Find each line of the entries with the string "Cmcm", please, and copy it.

> _Collected data_:
■ ■ ■ ■
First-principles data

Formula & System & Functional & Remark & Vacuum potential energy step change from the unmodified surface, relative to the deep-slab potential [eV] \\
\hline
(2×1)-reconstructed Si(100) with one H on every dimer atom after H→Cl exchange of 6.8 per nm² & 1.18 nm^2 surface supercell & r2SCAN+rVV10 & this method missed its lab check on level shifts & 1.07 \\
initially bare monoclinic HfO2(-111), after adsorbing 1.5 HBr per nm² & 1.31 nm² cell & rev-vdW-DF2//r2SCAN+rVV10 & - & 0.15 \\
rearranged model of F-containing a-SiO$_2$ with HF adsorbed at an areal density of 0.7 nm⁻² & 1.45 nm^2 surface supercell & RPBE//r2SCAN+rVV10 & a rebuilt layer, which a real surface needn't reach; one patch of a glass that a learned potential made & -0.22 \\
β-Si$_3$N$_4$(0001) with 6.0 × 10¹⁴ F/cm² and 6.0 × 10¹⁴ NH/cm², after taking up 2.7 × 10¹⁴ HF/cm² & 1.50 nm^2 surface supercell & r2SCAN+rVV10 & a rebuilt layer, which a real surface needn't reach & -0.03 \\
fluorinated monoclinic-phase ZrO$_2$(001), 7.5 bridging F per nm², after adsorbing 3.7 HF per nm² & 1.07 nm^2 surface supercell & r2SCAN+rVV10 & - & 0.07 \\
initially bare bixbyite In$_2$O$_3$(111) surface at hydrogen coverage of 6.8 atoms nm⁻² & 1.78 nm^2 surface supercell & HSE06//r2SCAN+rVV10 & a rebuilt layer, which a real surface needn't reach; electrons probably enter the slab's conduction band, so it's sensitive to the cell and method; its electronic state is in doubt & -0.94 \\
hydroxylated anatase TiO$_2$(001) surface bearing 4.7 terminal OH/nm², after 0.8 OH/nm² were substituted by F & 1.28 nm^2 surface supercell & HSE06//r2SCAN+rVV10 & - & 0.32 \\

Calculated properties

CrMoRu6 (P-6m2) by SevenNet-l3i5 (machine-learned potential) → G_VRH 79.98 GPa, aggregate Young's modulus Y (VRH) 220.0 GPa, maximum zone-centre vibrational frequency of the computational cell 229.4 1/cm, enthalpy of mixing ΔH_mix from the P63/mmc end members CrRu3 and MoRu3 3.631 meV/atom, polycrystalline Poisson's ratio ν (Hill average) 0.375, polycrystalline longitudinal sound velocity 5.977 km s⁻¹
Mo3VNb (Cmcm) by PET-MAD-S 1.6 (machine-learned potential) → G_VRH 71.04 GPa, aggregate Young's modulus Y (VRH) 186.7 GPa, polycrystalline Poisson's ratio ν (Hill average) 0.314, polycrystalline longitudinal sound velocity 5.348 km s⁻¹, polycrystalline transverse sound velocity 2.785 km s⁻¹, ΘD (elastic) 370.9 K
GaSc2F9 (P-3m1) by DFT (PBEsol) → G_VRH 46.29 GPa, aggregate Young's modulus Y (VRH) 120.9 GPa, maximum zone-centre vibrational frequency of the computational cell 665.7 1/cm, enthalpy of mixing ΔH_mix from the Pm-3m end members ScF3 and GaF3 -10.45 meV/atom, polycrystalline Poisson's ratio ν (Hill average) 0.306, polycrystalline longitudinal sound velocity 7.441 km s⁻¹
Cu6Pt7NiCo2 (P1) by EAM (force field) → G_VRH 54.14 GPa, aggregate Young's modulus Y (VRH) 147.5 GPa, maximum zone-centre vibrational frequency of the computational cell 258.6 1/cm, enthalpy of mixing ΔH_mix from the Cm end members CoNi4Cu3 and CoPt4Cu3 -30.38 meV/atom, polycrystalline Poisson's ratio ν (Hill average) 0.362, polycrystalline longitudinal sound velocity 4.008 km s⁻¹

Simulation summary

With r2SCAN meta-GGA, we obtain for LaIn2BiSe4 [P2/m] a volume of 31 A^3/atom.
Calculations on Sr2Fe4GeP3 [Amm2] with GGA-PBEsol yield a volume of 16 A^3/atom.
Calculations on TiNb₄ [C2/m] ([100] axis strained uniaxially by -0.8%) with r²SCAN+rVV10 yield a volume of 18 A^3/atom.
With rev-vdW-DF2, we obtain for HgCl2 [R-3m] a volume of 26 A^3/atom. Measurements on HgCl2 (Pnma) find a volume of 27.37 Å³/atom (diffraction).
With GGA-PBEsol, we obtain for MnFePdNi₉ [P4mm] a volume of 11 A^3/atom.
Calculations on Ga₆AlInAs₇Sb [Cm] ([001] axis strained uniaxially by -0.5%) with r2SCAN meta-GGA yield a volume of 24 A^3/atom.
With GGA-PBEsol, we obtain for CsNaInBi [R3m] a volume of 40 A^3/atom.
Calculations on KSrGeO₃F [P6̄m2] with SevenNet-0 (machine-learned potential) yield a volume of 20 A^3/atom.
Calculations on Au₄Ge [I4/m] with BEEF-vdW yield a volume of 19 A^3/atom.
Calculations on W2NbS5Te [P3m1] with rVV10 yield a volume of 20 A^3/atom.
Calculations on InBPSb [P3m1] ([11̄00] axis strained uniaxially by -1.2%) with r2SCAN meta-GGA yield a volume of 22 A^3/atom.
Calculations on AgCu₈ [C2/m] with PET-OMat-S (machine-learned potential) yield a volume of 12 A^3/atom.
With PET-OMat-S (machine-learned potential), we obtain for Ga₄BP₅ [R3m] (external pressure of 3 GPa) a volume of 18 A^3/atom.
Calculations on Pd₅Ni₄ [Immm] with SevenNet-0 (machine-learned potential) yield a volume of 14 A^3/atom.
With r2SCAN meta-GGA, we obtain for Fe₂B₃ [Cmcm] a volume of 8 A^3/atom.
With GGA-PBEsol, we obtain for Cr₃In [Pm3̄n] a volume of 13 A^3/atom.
■ ■ ■ ■
> _Solution to this exercise_:
Mo3VNb (Cmcm) by PET-MAD-S 1.6 (machine-learned potential) → G_VRH 71.04 GPa, aggregate Young's modulus Y (VRH) 186.7 GPa, polycrystalline Poisson's ratio ν (Hill average) 0.314, polycrystalline longitudinal sound velocity 5.348 km s⁻¹, polycrystalline transverse sound velocity 2.785 km s⁻¹, ΘD (elastic) 370.9 K
With r2SCAN meta-GGA, we obtain for Fe₂B₃ [Cmcm] a volume of 8 A^3/atom.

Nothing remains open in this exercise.